Task prompt ▸
According to the text about custom information on tqdm bars, on which side will the description be displayed?

Custom information can be displayed and updated dynamically on ``tqdm`` bars
with the ``desc`` and ``postfix`` arguments:

.. code:: python

    from tqdm import trange
    from random import random, randint
    from time import sleep

    with trange(100) as t:
        for i in t:
            # Description will be displayed on the left
            t.set_description('GEN %i' % i)
            # Postfix will be displayed on the right,
            # formatted automatically based on argument's datatype
            t.set_postfix(loss=random(), gen=randint(1,999), str='h',
                          lst=[1, 2])
            sleep(0.1)

    with tqdm(total=10, bar_format="{postfix[0]} {postfix[1][value]:>8.2g}",
              postfix=["Batch", dict(value=0)]) as t:
        for i in range(10):
            sleep(0.1)
            t.postfix[1]["value"] = i / 2
            t.update()

Points to remember when using ``{postfix[...]}`` in the ``bar_format`` string:

- ``postfix`` also needs to be passed as an initial argument in a compatible
  format, and
- ``postfix`` will be auto-converted to a string if it is a ``dict``-like
  object. To prevent this behaviour, insert an extra item into the dictionary
  where the key is not a string.

Available data ▸
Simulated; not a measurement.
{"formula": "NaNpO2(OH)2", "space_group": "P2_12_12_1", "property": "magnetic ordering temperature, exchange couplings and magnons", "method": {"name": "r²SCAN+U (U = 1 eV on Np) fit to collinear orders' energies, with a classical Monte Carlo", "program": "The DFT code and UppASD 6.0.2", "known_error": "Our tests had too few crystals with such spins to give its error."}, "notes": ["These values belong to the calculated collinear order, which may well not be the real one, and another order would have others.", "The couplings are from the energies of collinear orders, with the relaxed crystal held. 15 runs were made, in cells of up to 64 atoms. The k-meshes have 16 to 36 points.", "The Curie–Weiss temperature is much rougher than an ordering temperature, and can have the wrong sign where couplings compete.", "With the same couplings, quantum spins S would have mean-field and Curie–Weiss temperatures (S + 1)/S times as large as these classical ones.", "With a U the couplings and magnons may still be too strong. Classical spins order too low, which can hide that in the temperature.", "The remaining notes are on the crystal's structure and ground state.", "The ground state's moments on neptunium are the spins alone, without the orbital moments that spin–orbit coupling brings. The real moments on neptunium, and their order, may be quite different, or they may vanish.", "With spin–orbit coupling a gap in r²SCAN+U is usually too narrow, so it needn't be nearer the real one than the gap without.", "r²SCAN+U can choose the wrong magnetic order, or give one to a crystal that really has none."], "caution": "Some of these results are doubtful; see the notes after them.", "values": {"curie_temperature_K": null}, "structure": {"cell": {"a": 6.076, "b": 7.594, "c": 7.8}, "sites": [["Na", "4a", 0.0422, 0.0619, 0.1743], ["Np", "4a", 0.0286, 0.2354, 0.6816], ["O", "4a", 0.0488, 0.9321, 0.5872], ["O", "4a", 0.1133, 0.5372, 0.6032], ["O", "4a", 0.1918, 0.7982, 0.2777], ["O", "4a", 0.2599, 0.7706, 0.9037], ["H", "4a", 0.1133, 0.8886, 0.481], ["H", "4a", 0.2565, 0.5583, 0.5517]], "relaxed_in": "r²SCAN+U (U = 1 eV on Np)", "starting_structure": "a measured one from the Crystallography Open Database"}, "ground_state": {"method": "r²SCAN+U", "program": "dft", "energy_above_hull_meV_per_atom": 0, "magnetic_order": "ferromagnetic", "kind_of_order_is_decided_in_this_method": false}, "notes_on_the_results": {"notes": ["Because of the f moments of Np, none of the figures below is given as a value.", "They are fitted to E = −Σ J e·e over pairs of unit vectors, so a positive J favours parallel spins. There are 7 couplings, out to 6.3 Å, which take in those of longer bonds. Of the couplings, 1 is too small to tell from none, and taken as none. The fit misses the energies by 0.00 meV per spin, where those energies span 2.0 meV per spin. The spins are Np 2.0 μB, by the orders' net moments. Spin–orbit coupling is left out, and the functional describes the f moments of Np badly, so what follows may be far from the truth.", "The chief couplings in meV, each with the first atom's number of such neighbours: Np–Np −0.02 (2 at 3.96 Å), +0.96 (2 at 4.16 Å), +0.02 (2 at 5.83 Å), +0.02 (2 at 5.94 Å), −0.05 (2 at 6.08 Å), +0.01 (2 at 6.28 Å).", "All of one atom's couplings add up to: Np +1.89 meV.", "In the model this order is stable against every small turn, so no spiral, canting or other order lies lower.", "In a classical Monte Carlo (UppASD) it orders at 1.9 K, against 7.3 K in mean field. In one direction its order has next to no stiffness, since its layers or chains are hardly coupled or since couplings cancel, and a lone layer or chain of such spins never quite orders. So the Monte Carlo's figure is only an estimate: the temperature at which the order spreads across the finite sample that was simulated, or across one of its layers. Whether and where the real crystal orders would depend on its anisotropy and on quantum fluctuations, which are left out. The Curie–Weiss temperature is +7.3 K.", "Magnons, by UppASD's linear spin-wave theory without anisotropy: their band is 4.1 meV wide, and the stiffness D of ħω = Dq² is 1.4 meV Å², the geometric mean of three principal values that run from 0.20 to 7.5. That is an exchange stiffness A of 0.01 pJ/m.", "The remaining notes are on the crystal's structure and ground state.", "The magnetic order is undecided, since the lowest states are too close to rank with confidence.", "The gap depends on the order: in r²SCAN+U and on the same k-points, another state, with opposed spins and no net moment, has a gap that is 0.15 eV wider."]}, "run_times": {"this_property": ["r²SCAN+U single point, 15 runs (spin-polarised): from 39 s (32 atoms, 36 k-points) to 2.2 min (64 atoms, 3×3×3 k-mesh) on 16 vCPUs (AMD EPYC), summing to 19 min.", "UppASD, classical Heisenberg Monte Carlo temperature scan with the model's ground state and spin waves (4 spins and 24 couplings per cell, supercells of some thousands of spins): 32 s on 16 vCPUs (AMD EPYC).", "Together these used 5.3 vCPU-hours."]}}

Exercise solution ▸
The description will be displayed on the left.